Example: experiments/bert-baseline/20-07-25_12-25-02/
To calculate the accuracy of a prediction file, run the following command:
python utilities/calculate_accuracy.py -p path-to-predictions.csv -l path-to-labels.csv
Note that the predictions should be formatted as specified in the sample_submission.csv
file.
The following holds for all models except Google Natural Language API and GloVe:
The hyperparameters epochs
, max_tokens_per_tweet
, validation_size
, validation_split_random_seed
, batch_size
, n_data_loader_workers
, learning_rate
were unchanged for all runs with a particular model. How other hyperparameters were varied is described in the following sections.
When running an experiment, at the end of training, the provided test data are automatically predicted with the best saved checkpoint. If one needs to predict a set of tweets from an existing checkpoint, one needs to point the config option "test_tweets_path" to the corresponding tweets and provide the model checkpoint via the argument -t. Example:
python mains/bert.py -c configs/bert.json -t path-to-model-checkpoint/model_checkpoint.ckpt
Note that one needs a Google cloud account and credits to use this service. Make sure you set the variable GOOGLE_APPLICATION_CREDENTIALS to point to the json file containing your account credentials. Also as a disclaimer we want to note that the Google Natural Language API is a service that costs money. One usually has a certain amount of free calls to the API (which we used). But we want to remind you to first check out what your free API call limitations are.
export GOOGLE_APPLICATION_CREDENTIALS=path-to-your-account-credentials.json
python baselines/google_nlp_api.py -c configs/google_nlp_api.json
To run the experiments for GloVe, download the code from https://github.com/dalab/lecture_cil_public/tree/master/exercises/2019/ex6 to generate the vocabulary and training the word embeddings.
In the README of that page, the instructions are given to build the vocabulary and the co-occurrence matrix for training. Note that modifications have to be made to build_vocab.sh
and cooc.py
to use the full dataset.
After building the co-occurrence matrix, run the training of the word embeddings by executing
python glove_solution.py
In that script, the number of epochs can be specified.
After this is done, move both the generated vocab.pkl
and the embeddings.npz
files to the data folder defined in the Setup section.
To train a classifier using the GloVe embeddings, run:
python baselines/main_glove.py -c configs/glove_embeddings_{logregression, decisiontree, randomforest}_classifier.json
The grid search parameters can be modified inside the respective config files.
python mains/bert.py -c configs/bert.json
The scores provided in the report were the average across runs with 5 different random seeds.

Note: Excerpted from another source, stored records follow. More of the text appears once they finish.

DFT results

| crystal | space group | theory | Δn(ω→0) in the IPA | static refractive index in the independent-particle approximation |
|---|---|---|---|---|
| monoclinic Lu₂Pb₄O₇ | #4 | r²SCAN with independent particles and HSE06's gap, at long wavelengths | 0.021 | 2.22 |
| monoclinic SnMgNa₂S₄ | #10 | r²SCAN+rVV10 with independent particles and HSE06's gap, at long wavelengths | 0.133 | 2.32 |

DFT results

Task: estimate the r²SCAN result for Zn₁₀Ag₂La (No. 69).
Answer: states at the Fermi level 0.33 per eV per atom

Q: What does r²SCAN give for filled beta-Mn-type Ni₂Mo₃N?
A: The states at the Fermi level is 0.39 per eV per atom.

Q: What does r²SCAN give for V₂ZrHfAs₂ (No. 107)?
A: The states at the Fermi level is 0.50 per eV per atom.

Task: estimate the r²SCAN result for Pu₂AsS (No. 166).
Answer: states at the Fermi level 1.69 per eV per atom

Computed values

With r2SCAN+rVV10, we obtain for the Cl interstitial (Cl_{i}) in CdI2-type hafnium(IV) sulfide a nearest-neighbor Cl-Hf distance (charge state -1) of 2.54 Å.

According to r2SCAN+U+rVV10, KMnFe2Br8 in P1, #1 has an electron effective mass m_n* (density of states) of 7.3 m_e, a 300 K effective density of conduction-band states N_C of 5e+20 cm^-3, a gap to the next-higher conduction band in the same spin channel of 0.08 eV, an energy separation to the opposite-spin conduction band minimum of 2.56 eV, a hole mass of 7.8 m_e and a DOS effective mass m*_DOS (holes) of 5.3 m_e.
At the r2SCAN+rVV10 level, Y3ZnTe in C2/m, #12 shows an elastic constant C46 of 5.2 GPa.
According to r2SCAN, Fe2Pd4Au3 in C2/m, #12 has a density of states at the Fermi level of 0.65 per eV per atom.
According to HSE06, C18H12 in C2/c has a calculated band gap of 3.10 eV. Experiment gives it an optical gap of 3.3 eV (20 K, transmission EELS).
At the r2SCAN level, Sc5CuAl4 in P4/mmm, #123 shows a worst-axis ρ_0λ of 22.7 ×10⁻¹⁶ Ω m² and a degree of transport spin polarisation of 8 %.
According to r2SCAN+U, Na2SrUF8 in I-4m2, #119 has a U 6d electron count per atom (filled states) of 1.1, a band center ε_6d − E_VBM of occupied U states of -5.49 eV, a U 5f electron count per atom (filled states) of 2.6, a band center ε_5f − E_VBM of occupied U states of -1.06 eV, a F 2p electron count per atom (filled states) of 5.6 and a band center ε_2p − E_VBM of occupied F states of -4.43 eV.
According to r2SCAN, barium zirconium silicate in P-6c2, #188 has a B/G of 2.14, a speed of sound (longitudinal) of 6.85 km s⁻¹, a shear wave velocity of 3.67 km s⁻¹, an average elastic wave velocity v_m of 4.10 km s⁻¹, a Θ_D of 503 K and a minimal lattice thermal conductivity (k_min) of 1.3 W/mK.
According to r2SCAN+U, Rb2NpW3O12 in R-3m has a magnitude of the spin contribution to the neptunium magnetic moment in the presence of SOC of 2.41 μ_B.
According to r2SCAN, YPd4As2 in P42/mnm has a reflectance at 450 nm of 46 %, a reflectance at 550 nm of 52 %, a reflectance at 633 nm of 59 % and a reflectance at 650 nm of 59 %.
According to r2SCAN+rVV10, C13H16N2O3 in P-1 has a distance to the convex hull of 154 meV per atom, an atomisation energy per atom of 4.84 eV/atom and a ρ of 1.44 g/cm^3.
According to r2SCAN+U, Mn3Cr2O8 in C2/m, #12 has an enthalpy of formation of -2.07 eV/atom.
According to r2SCAN, VW2Mo5 in I4/mmm has a first-neighbor distance r(Mo–Mo) of 2.72 Å, a d_NN(V–Mo) of 2.72 Å and a d_NN(W–Mo) of 2.72 Å.
According to r2SCAN+rVV10, Ba6PdSe5 in C2/m, #12 has an elastic constant C44 of 30.5 GPa, an elastic constant C55 of 30.6 GPa, an elastic constant C66 of 22.9 GPa, an elastic constant C15 of -10.8 GPa, an elastic constant C25 of 10.7 GPa and an elastic constant C35 of 0.0 GPa.
According to r2SCAN, TaMn2Pd9 in P4/mmm, #123 has an elastic constant C11 of 232 GPa, an elastic constant C12 of 159 GPa, an elastic constant C13 of 144 GPa, an elastic constant C33 of 225 GPa, an elastic constant C44 of 97.9 GPa and an elastic constant C66 of 103 GPa.
At the r2SCAN level, L21 Co2FeAl shows an interband ε_2 at 3 eV of 17 and an interband ε_2 at 5 eV of 5.9.
According to r2SCAN with spin–orbit coupling, NaLi3TiSe4 in P-43m, #215 has a valence-band spin splitting of 0.00 meV, a VB spin-splitting coefficient α of 0.07 eV Å and a spin splitting of the conduction band of 0.00 meV.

Computed values

DFT (r2SCAN) predicts that La(SeO₃)₂ (space group C2/c) has an electrons per atom (filled shells, O 2p) of 4.8 and a band centre from the Fermi level (filled shells, O 2p) of -2.69 eV.

DFT (r2SCAN) predicts that Sc2MgZn (space group P4/mmm) has a formation energy of -0.22 eV per atom.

According to DFT-r2SCAN, In2Sr (I4_1/amd) has a formation energy per atom of -0.5 eV atom⁻¹. According to r2SCAN+SOC, Au2AgZn (P4/mmm) (at 6 GPa) has a volume per atom of 16 Å3/atom.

The random seeds we used were [0, 1, 2, 3, 4], they were set via the config option random_seed
.
For the ablation study, we ran 3 models:
python mains/roberta.py -c configs/roberta.json
For this run, the option use_special_tokens
should be set to false. You can then execute:
python mains/bertweet.py -c configs/bertweet.json
Set the option use_special_tokens
to true again, then do:
python mains/bertweet.py -c configs/bertweet.json
All runs were repeated with random_seed
in [0, 1, 2, 3, 4].
Download and extract the folder from http://cs.stanford.edu/people/alecmgo/trainingandtestdata.zip. Run the following preprocessing script:
python data_processing/preprocess_additional_data.py -i path-to-downloaded-folder/training.1600000.processed.noemoticon.csv -o output_folder
To run a model, use the same command as described above and set the config options use_additional_data
to true. Also set additional_negative_tweets_path
and additional_negative_tweets_path
to the respective files generated in the output folder from the preprocessing script.
We used the 5 runs from the BERTweet section and gathered all class output probabilities (logged during prediction of the test set). Place the runs to ensemble (we sequentially averaged rs0 then rs0+rs1, then rs0+rs1+rs2, ...) inside a directory "input_directory". Run
python ensemble/ensemble_probabilities.py -i input_directory -o output_directory
Inside "output_directory" a file "ensemble_predictions.csv" will be generated.
For bagging, one needs to train multiple models with the option "do_bootstrap_sampling" set to true. Then proceed as described in the simple model averaging section.
Repeat the following procedure for BERT and BERTweet:
-
Train the model as described in the corresponding model's section.
-
Train the model on tweets with the unmatched parentheses relevant to the Parentheses Rule removed. This is done by setting the config option
remove_rule_patterns
to true while keeping all other options the same.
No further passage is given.